Common Definitions#

Like any niche field, the world of quantamental data and its analysis has its own terminology and definitions. This section will cover the most common terms and definitions used within the Macrosynergy package.

The Quantamental Data Format (QDF)#

The Quantamental Data Format, alternatively a Quantamental DataFrame, is a tabular schema for storing and organizing quantamental data. It is a simple, yet flexible format that allows for ease of use and extensibility. The Macrosynergy package is built around the QDF, and all data is stored in this format.

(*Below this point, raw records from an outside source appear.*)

Relaxed structures: Na2VS2F

Shear strain was applied to Na2VS2F between [010] and [100]. The strain is the decrease of the right angle between them, in hundredths of a radian. Indices refer to the conventional cell of the ordered crystal (C2/m). Only the atoms relaxed in the strained cells.

Na2VS2F (C2/m), +1.12% shear strain between [010] and [100], spin-polarized, relaxed in PBEsol:
{"group": "P-1", "cell": {"a": 3.387, "b": 3.396, "c": 9.319, "alpha": 90.0, "beta": 90.07, "gamma": 119.44}, "sites": [["F", "1b", 0, 0, 0.5], ["Na", "2i", 0.3335, 0.6686, 0.6406], ["S", "2i", 0.3318, 0.6645, 0.1482], ["V", "1a", 0, 0, 0]]}

Na2VS2F (C2/m), +1.12% shear strain between [010] and [100], spin-polarized, relaxed in HSE06:
{"group": "P-1", "cell": {"a": 3.507, "b": 3.512, "c": 9.216, "alpha": 90.0, "beta": 90.19, "gamma": 119.41}, "sites": [["F", "1b", 0, 0, 0.5], ["Na", "2i", 0.3334, 0.669, 0.64], ["S", "2i", 0.3308, 0.6643, 0.1487], ["V", "1a", 0, 0, 0]]}

Na2VS2F (C2/m), +1.12% shear strain between [010] and [100], spin-polarized, relaxed in HISS:
{"group": "P-1", "cell": {"a": 3.515, "b": 3.525, "c": 9.164, "alpha": 90.0, "beta": 90.16, "gamma": 119.45}, "sites": [["F", "1b", 0, 0, 0.5], ["Na", "2i", 0.3334, 0.6691, 0.6395], ["S", "2i", 0.3313, 0.6648, 0.1488], ["V", "1a", 0, 0, 0]]}

Na2VS2F (C2/m), +2.25% shear strain between [010] and [100], spin-polarized, relaxed in PBEsol:
{"group": "P-1", "cell": {"a": 3.371, "b": 3.396, "c": 9.319, "alpha": 90.0, "beta": 90.07, "gamma": 118.95}, "sites": [["F", "1b", 0, 0, 0.5], ["Na", "2i", 0.3337, 0.6706, 0.6406], ["S", "2i", 0.3319, 0.663, 0.1482], ["V", "1a", 0, 0, 0]]}

Na2VS2F (C2/m), +2.25% shear strain between [010] and [100], spin-polarized, relaxed in HSE06:
{"group": "P-1", "cell": {"a": 3.489, "b": 3.512, "c": 9.216, "alpha": 90.0, "beta": 90.19, "gamma": 118.92}, "sites": [["F", "1b", 0, 0, 0.5], ["Na", "2i", 0.3335, 0.6715, 0.64], ["S", "2i", 0.3309, 0.6632, 0.1487], ["V", "1a", 0, 0, 0]]}

Na2VS2F (C2/m), +2.25% shear strain between [010] and [100], spin-polarized, relaxed in HISS:
{"group": "P-1", "cell": {"a": 3.498, "b": 3.526, "c": 9.164, "alpha": 90.0, "beta": 90.16, "gamma": 118.96}, "sites": [["F", "1b", 0, 0, 0.5], ["Na", "2i", 0.3336, 0.6715, 0.6395], ["S", "2i", 0.3315, 0.6639, 0.1488], ["V", "1a", 0, 0, 0]]}

Na2VS2F (C2/m), +3.38% shear strain between [010] and [100], spin-polarized, relaxed in PBEsol:
{"group": "P-1", "cell": {"a": 3.354, "b": 3.396, "c": 9.319, "alpha": 90.0, "beta": 90.07, "gamma": 118.46}, "sites": [["F", "1b", 0, 0, 0.5], ["Na", "2i", 0.3339, 0.6727, 0.6407], ["S", "2i", 0.3319, 0.6616, 0.1482], ["V", "1a", 0, 0, 0]]}

Na2VS2F (C2/m), +3.38% shear strain between [010] and [100], spin-polarized, relaxed in HSE06:
{"group": "P-1", "cell": {"a": 3.472, "b": 3.513, "c": 9.216, "alpha": 90.01, "beta": 90.19, "gamma": 118.43}, "sites": [["F", "1b", 0, 0, 0.5], ["Na", "2i", 0.3339, 0.674, 0.6401], ["S", "2i", 0.331, 0.6622, 0.1487], ["V", "1a", 0, 0, 0]]}

Na2VS2F (C2/m), +3.38% shear strain between [010] and [100], spin-polarized, relaxed in HISS:
{"group": "P-1", "cell": {"a": 3.481, "b": 3.526, "c": 9.164, "alpha": 90.0, "beta": 90.16, "gamma": 118.47}, "sites": [["F", "1b", 0, 0, 0.5], ["Na", "2i", 0.3339, 0.6739, 0.6396], ["S", "2i", 0.3317, 0.6631, 0.1488], ["V", "1a", 0, 0, 0]]}

Relaxed structures: Ba2LaRuO6

In Ba2LaRuO6, every La atom was replaced by Sc, Y or Ce. Each began in the structure of Ba2LaRuO6, and the atoms and the lattice relaxed within its symmetry.

Ba2LaRuO6 (R-3), spin-polarized, relaxed in PBEsol (VASP):
{"group": "R-3", "cell": {"a": 6.054, "c": 14.588}, "sites": [["Ba", "6c", 0, 0, 0.252], ["La", "3a", 0, 0, 0], ["O", "18f", 0.0323, 0.5592, 0.2436], ["Ru", "3b", 0, 0, 0.5]]}

Ba2ScRuO6 (Fm-3m), spin-polarized, relaxed in PBEsol (VASP):
{"group": "Fm-3m", "cell": {"a": 8.11}, "sites": [["Ba", "8c", 0.25, 0.25, 0.25], ["O", "24e", 0, 0, 0.2585], ["Ru", "4b", 0, 0, 0.5], ["Sc", "4a", 0, 0, 0]]}

Ba2YRuO6 (Fm-3m), spin-polarized, relaxed in PBEsol (VASP):
{"group": "Fm-3m", "cell": {"a": 8.314}, "sites": [["Ba", "8c", 0.25, 0.25, 0.25], ["O", "24e", 0, 0, 0.2654], ["Ru", "4b", 0, 0, 0.5], ["Y", "4a", 0, 0, 0]]}

Ba2ScRuO6 (R-3m), held on the lattice of Ba2LaRuO6, spin-polarized, relaxed in PBEsol (VASP):
{"group": "R-3m", "cell": {"a": 6.054, "c": 14.588}, "sites": [["Ba", "6c", 0, 0, 0.2509], ["O", "18h", 0.0161, 0.5081, 0.2465], ["Ru", "3b", 0, 0, 0.5], ["Sc", "3a", 0, 0, 0]]}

An example of the QDF is shown below:

real_date	cid	xcat	value	grading	mop_lag
2023-01-02	AUD	FXXR_NSA	3.8	1	10
2023-01-02	AUD	RIR_NSA	2.0	1	10
2023-01-02	AUD	EQXR_NSA	-0.1	1	10
2023-01-02	CAD	FXXR_NSA	0.1	2	10
2023-01-02	CAD	RIR_NSA	1.3	2	10
2023-01-02	CAD	EQXR_NSA	-0.2	2	10

To get a better understanding of the QDF, please see our Research:

How to build a quantamental system for investment management

and

Quantitative methods for macro information efficiency

on the Macrosynergy Research website.

Cross-Section Identifiers#

This would be a 3-letter string that identifies a cross-section/currency area. In the package, these are commonly referred to as cid or cids.

Examples:

USD - United States Dollar
FRA - France
EUR - Euro Area
GBP - Great Britain Pound

Extended Category Codes#

These are strings identifying the category of a data series. In the package, these are commonly referred to as xcat or xcats.

Extended category codes denote base category tickers and their transformations. . For example CPI_NSA would be a base category for seasonally adjusted headline CPI and P1M1ML12 would mean % change of the latest month versus one year ago.

An extended category code will contain the following parts:

Base category code (e.g. CPI)
Adjustment (e.g. NSA)
Transformation (e.g. P1M1ML12)

Combining these parts with underscores (_) will give us the extended category code. In the example above, the extended category code would be CPI_NSA_P1M1ML12.

JPMaQS Indicator Names#

These are strings that identify the data series in the JPMaQS dataset. These are unique to every time-series published in the dataset. These are commonly referred to as ticker/tickers or indicator in the package. The ticker name is composed of the cross-section identifier (cid) and the extended category code (xcat) separated by an underscore (_). For example:

Cross-Section Identifier: USD
Base Category Code: CPI
Adjustment: NSA
Transformation: P1M1ML12

Which makes:

Extended Category Code: CPI_NSA_P1M1ML12

and:

Ticker: USD_CPI_NSA_P1M1ML12

JPMaQS Metrics#

Grading#

This is an integer between 1 and 3 (inclusive) that specifies the quality of the data series. Grade 1 is the highest quality, and Grade 3 is the lowest quality. Here, “quality” means estimated proximity to the actual value of an indicator to what was seen by the market at the related point in time.

End-of-Period (EOP) lags#

These are integers that specify for each real-time date the number of business days that passed since the end of the concurrent observation period.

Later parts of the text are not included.